The Crown Prince helped his country return to democracy by uniting the opposition which defeated Milosevic in the elections of 2000. Even today, he calmly states that western democratic leaders often fail to understand how the mindset of eastern autocracy works and agrees that it is “work in progress”. Eternal vigilance is key.  

In this context, the Serbian Orthodox Church is doing well, but it’s also still work in progress. Under communism, a substantial number of Serbian bishops were appointed by the Soviet regime, for purposes of control and information gathering. That culture wasn’t cleansed overnight, nor has the communist legacy been entirely expunged from the Church. 

“You’ll see what I mean when you visit our family chapel in a moment,” the Crown Prince tells me. Sure enough, a fresco of the Christ in its dome has a bullet hole through the forehead, not so much crucified as assassinated. Prince Alexander will not restore it, so its serves as a constant reminder of what can be. His guiding principle is that “only dictators alter history.”  

Elsewhere, our guide points to desecrated icons and the ghostly shadows of Soviet insignia on marble pillars. Alexander is an unassuming and modest man, referring to the 18 Serbian parties he convened at a conference in 2000 as “the democracy by email”.  

When we’re joined by his wife, Crown Princess Katherine, she corrects this, proudly stating that her husband returned democracy to the region. There is probably some truth in both their versions of events. The consequence of that could be a restoration of a constitutional parliamentary monarchy in Serbia – we’ll see, or perhaps our successors will. 
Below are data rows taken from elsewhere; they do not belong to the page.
Computed values

PET-MAD-S 1.6 (machine-learned potential) predicts that orthorhombic ordered In0.8Ga0.2As0.2Sb0.8 (space group Imm2) has a softest optical mode frequency at q = 0 (negative if unstable) of 37.93 cm-1.

PBEsol predicts that tetragonal Au4Cu4In (space group I4/m) has a softest optical mode frequency at q = 0 (negative if unstable) of 46.76 cm-1.

SevenNet-l3i5 (machine-learned potential) predicts that monoclinic manganese gallium oxide (space group C2/m) (remark: not the ground state) has a softest optical mode frequency at q = 0 (negative if unstable) of 65.51 cm-1.

PBEsol predicts that trigonal ordered Ba0.5Ca0.5ZnGe (space group P-3m1) has a softest optical mode frequency at q = 0 (negative if unstable) of 59.27 cm-1.

PET-OMat-S (machine-learned potential) gives rhombohedral TiIr2RhAl4 (space group R-3m) (remark: not the ground state) a softest optical mode frequency at q = 0 (negative if unstable) of 82.31 cm-1.

SevenNet-l3i5 (machine-learned potential) predicts that tetragonal BaCoAuP (space group P4/nmm) has a softest optical mode frequency at q = 0 (negative if unstable) of 30.94 cm-1.

MACE-MPA-0 (machine-learned potential) predicts that tetragonal AuCu2SiS4 (space group I-42m) has a softest optical mode frequency at q = 0 (negative if unstable) of 38.79 cm-1.

PET-MAD-S 1.6 (machine-learned potential) gives cubic Fr2NbBr6 (space group Fm-3m) a softest optical mode frequency at q = 0 (negative if unstable) of -75.74 cm-1.

PBEsol gives tetragonal Ga2Sn2Bi (space group I4/mmm) a softest optical mode frequency at q = 0 (negative if unstable) of 52.72 cm-1.

PET-MAD-S 1.6 (machine-learned potential) gives Mg3Hf3Zr (space group P63/m) a softest optical mode frequency at q = 0 (negative if unstable) of 65.07 cm-1.

SevenNet-0 (machine-learned potential) predicts that tetragonal MoRh4Pt4 (space group I4/mmm) has a softest optical mode frequency at q = 0 (negative if unstable) of 40.63 cm-1.

PET-OMAD-S (machine-learned potential) gives monoclinic NbMo5 (space group C2/m) a softest optical mode frequency at q = 0 (negative if unstable) of 165.0 cm-1.

rVV10 gives monoclinic HfTa2Te6 (space group C2/m) a softest optical mode frequency at q = 0 (negative if unstable) of 25.64 cm-1.

SevenNet-l3i5 (machine-learned potential) predicts that monoclinic LaAuO3 (space group P21/m) has a softest optical mode frequency at q = 0 (negative if unstable) of 88.27 cm-1.

SG4 gives NbRuNiAl (space group F-43m) a softest optical mode frequency at q = 0 (negative if unstable) of 142.9 cm-1.

PET-OMAD-S (machine-learned potential) gives orthorhombic YSc2N3 (space group Pmmn) a softest optical mode frequency at q = 0 (negative if unstable) of 127.8 cm-1.

PBEsol predicts that monoclinic CaHOAt (space group C2/m) has a softest optical mode frequency at q = 0 (negative if unstable) of 34.92 cm-1, an orientationally averaged electronic relative permittivity εr,∞ of 4.215 and a directionally averaged long-wavelength refractive index of 2.053.

vdW-DF3-opt2 predicts that tetragonal ScVFe2 (space group P4/mmm) has a softest optical mode frequency at q = 0 (negative if unstable) of 127.0 cm-1.

PBEsol gives monoclinic Pb4SnS2Se3 (space group Cm) (remark: doubtful: it relaxed to a cell whose proportions differ from the given one's by over 8%) a softest optical mode frequency at q = 0 (negative if unstable) of 32.09 cm-1.

MACE-MPA-0 (machine-learned potential) predicts that BaPdGeSi2 (space group I4mm) has a softest optical mode frequency at q = 0 (negative if unstable) of 95.77 cm-1.

MACE-MPA-0 (machine-learned potential) predicts that Ag2CuSbSe4 (space group I-42m) has a softest optical mode frequency at q = 0 (negative if unstable) of 43.22 cm-1.

PBEsol gives rhombohedral Ta2NbP3 (space group R32) a softest optical mode frequency at q = 0 (negative if unstable) of 147.2 cm-1.

PET-OMat-S (machine-learned potential) predicts that tetragonal Sr2Pd4P3 (space group I-4m2) has a softest optical mode frequency at q = 0 (negative if unstable) of 68.48 cm-1.

MACE-MPA-0 (machine-learned potential) predicts that monoclinic Cu2HfS2Se (space group C2/m) has a softest optical mode frequency at q = 0 (negative if unstable) of 46.52 cm-1.

PBEsol gives monoclinic Sc6GeSe2S3 (space group C2/m) a softest optical mode frequency at q = 0 (negative if unstable) of 112.9 cm-1.

PET-OMat-S (machine-learned potential) gives InAl2P2As (space group P63mc) a softest optical mode frequency at q = 0 (negative if unstable) of 33.28 cm-1.

SevenNet-l3i5+D3(BJ) (machine-learned potential) gives monoclinic ordered Mg0.5Zn0.5Sn2O3 (space group Cm) a softest optical mode frequency at q = 0 (negative if unstable) of 51.29 cm-1.

PET-OMat-S (machine-learned potential) predicts that monoclinic WTaAs3 (space group C2/m) has a softest optical mode frequency at q = 0 (negative if unstable) of 83.28 cm-1.

PET-OMat-S (machine-learned potential) predicts that orthorhombic LaRhSi2 (space group Cmcm) has a softest optical mode frequency at q = 0 (negative if unstable) of 54.05 cm-1.

PBEsol predicts that tetragonal Ag3Cu7 (space group P4mm) has a softest optical mode frequency at q = 0 (negative if unstable) of 51.38 cm-1.

PET-MAD-S 1.6 (machine-learned potential) predicts that orthorhombic ZrTaN3 (space group Pnma) has a softest optical mode frequency at q = 0 (negative if unstable) of 73.41 cm-1.

SevenNet-l3i5 (machine-learned potential) predicts that tetragonal RuNbO4 (space group I41md) has a softest optical mode frequency at q = 0 (negative if unstable) of 119.1 cm-1.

From the Palace, we visit St Sava, called a temple but really the Serbian Orthodox cathedral consecrated to the memory of the founder of the national Church. This, again, is work in progress. Started in 1935 and only now approaching completion, it’s a paradigm of the troubled contemporary history of Serbia. Communists have razed it and Nazis have parked their trucks and tanks in it. 

It is unashamedly modern, though it honours ancient Byzantine mural and fresco methodologies. Its biblical stories in gold leaf use the traditional crafts, linking Belgrade to its ancient past, whatever despots may have done to interrupt its devotional history. We’re linked to the palace we’ve just left by enormous doors, inscribed with multi-lingual prayers of welcome, donated by the royal family. 

Perhaps the allegory it offers is best illustrated by the image of Christ – no bullet hole now – in the dome, which was built and raised, centimetre by centimetre, from the ground. All 4,000 tonnes of it. The metaphor of rising from the ashes of war writes itself. 

And that’s the takeaway from Belgrade. Serbia – and the wider Balkans – suffered a 20th-century of unfathomable bleakness. Its people have endured and their spirit isn’t broken, a moral exemplar for western Europe. Belgrade resonates to its folk music and young laughter over broken bread and wine outpoured (gosh, do they eat and drink – for who knows what tomorrow holds?). 

The phoenix, which naturally shares Greek roots with Serbian royalty, would be the go-to cliché for the cyclical regeneration of Belgrade. But as this city approaches Easter, there is of course something else more fundamental going on. 

Belgrade has faith in itself, as well as the God who has delivered it. It’s a resurrection story really.